* **Activity**:
Reproduce each line from the first in the data through the line that contains "With r2SCAN, we" exactly; give nothing else.

Stored items:
*** Block opens ***

With HSE06, we obtain for Cu2SnTe3 (Imm2, no. 44) (biaxially strained by -0.8% in the (001) plane) (remark: doubtful) a calculated energy band gap of 0.29 eV.
With rMGGAC, we obtain for C2Na2Pd (P-3m1, no. 164) (-1.2% [0001] uniaxial strain) a calculated energy band gap of 0.89 eV. When unstrained C2Na2Pd (P-3m1) is measured, the smallest direct gap is 2.09 eV (powder, diffuse reflectance).
Calculations on ordered Mg0.5Zn0.5BeSe1.5S0.5 (Cm, no. 8) with PBEsol yield a calculated energy band gap of 2.40 eV.
With WC, we obtain for ordered CsNa0.5Li0.5Te0.25Se0.75 (Fmm2, no. 42) (under 6 GPa) a calculated energy band gap of 2.21 eV.
Calculations on AlCr3 (Fm-3m, no. 225) (in the unit cell of Co3Al) with HSE06 (remark: doubtful) yield a calculated energy band gap of 0.39 eV.
Calculations on AsCdPSn (I212121, no. 24) (biaxially strained by +2% in the (100) plane) with r2SCAN yield a calculated energy band gap of 0.21 eV.
With HSE12s, we obtain for arsenic(III) selenide (As2Se3) (P-3m1, no. 164) a calculated energy band gap of 0.90 eV. Experimentally, As2Se3 (phase not stated) has an optical gap of 1.78 eV (single crystal, 298 K, photon energy where absorption coefficient is 100 cm-1).
Calculations on Ag2YZn2 (I4/mmm, no. 139) (biaxially strained by -1.2% in the (110) plane) with LDA yield a calculated energy band gap of 0.00 eV.
With rev-vdW-DF2, we obtain for cubic barium lead oxide (Pm-3m, no. 221) a calculated energy band gap of 0.00 eV.
With HSE06, we obtain for ordered Ga0.2Al0.8P (I-4m2, no. 119) a calculated energy band gap of 2.26 eV.
With r2SCAN, we obtain for AgMgCuS2 (Pccm) (at 1.5 GPa) a calculated energy band gap of 1.97 eV.
Calculations on Rb2GeAs2 (Ibam) with DD-r²SCANH yield a calculated energy band gap of 2.04 eV.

*** Block closes ***

* **Result of the task**:
With HSE06, we obtain for Cu2SnTe3 (Imm2, no. 44) (biaxially strained by -0.8% in the (001) plane) (remark: doubtful) a calculated energy band gap of 0.29 eV.
With rMGGAC, we obtain for C2Na2Pd (P-3m1, no. 164) (-1.2% [0001] uniaxial strain) a calculated energy band gap of 0.89 eV. When unstrained C2Na2Pd (P-3m1) is measured, the smallest direct gap is 2.09 eV (powder, diffuse reflectance).
Calculations on ordered Mg0.5Zn0.5BeSe1.5S0.5 (Cm, no. 8) with PBEsol yield a calculated energy band gap of 2.40 eV.
With WC, we obtain for ordered CsNa0.5Li0.5Te0.25Se0.75 (Fmm2, no. 42) (under 6 GPa) a calculated energy band gap of 2.21 eV.
Calculations on AlCr3 (Fm-3m, no. 225) (in the unit cell of Co3Al) with HSE06 (remark: doubtful) yield a calculated energy band gap of 0.39 eV.
Calculations on AsCdPSn (I212121, no. 24) (biaxially strained by +2% in the (100) plane) with r2SCAN yield a calculated energy band gap of 0.21 eV.
With HSE12s, we obtain for arsenic(III) selenide (As2Se3) (P-3m1, no. 164) a calculated energy band gap of 0.90 eV. Experimentally, As2Se3 (phase not stated) has an optical gap of 1.78 eV (single crystal, 298 K, photon energy where absorption coefficient is 100 cm-1).
Calculations on Ag2YZn2 (I4/mmm, no. 139) (biaxially strained by -1.2% in the (110) plane) with LDA yield a calculated energy band gap of 0.00 eV.
With rev-vdW-DF2, we obtain for cubic barium lead oxide (Pm-3m, no. 221) a calculated energy band gap of 0.00 eV.
With HSE06, we obtain for ordered Ga0.2Al0.8P (I-4m2, no. 119) a calculated energy band gap of 2.26 eV.
With r2SCAN, we obtain for AgMgCuS2 (Pccm) (at 1.5 GPa) a calculated energy band gap of 1.97 eV.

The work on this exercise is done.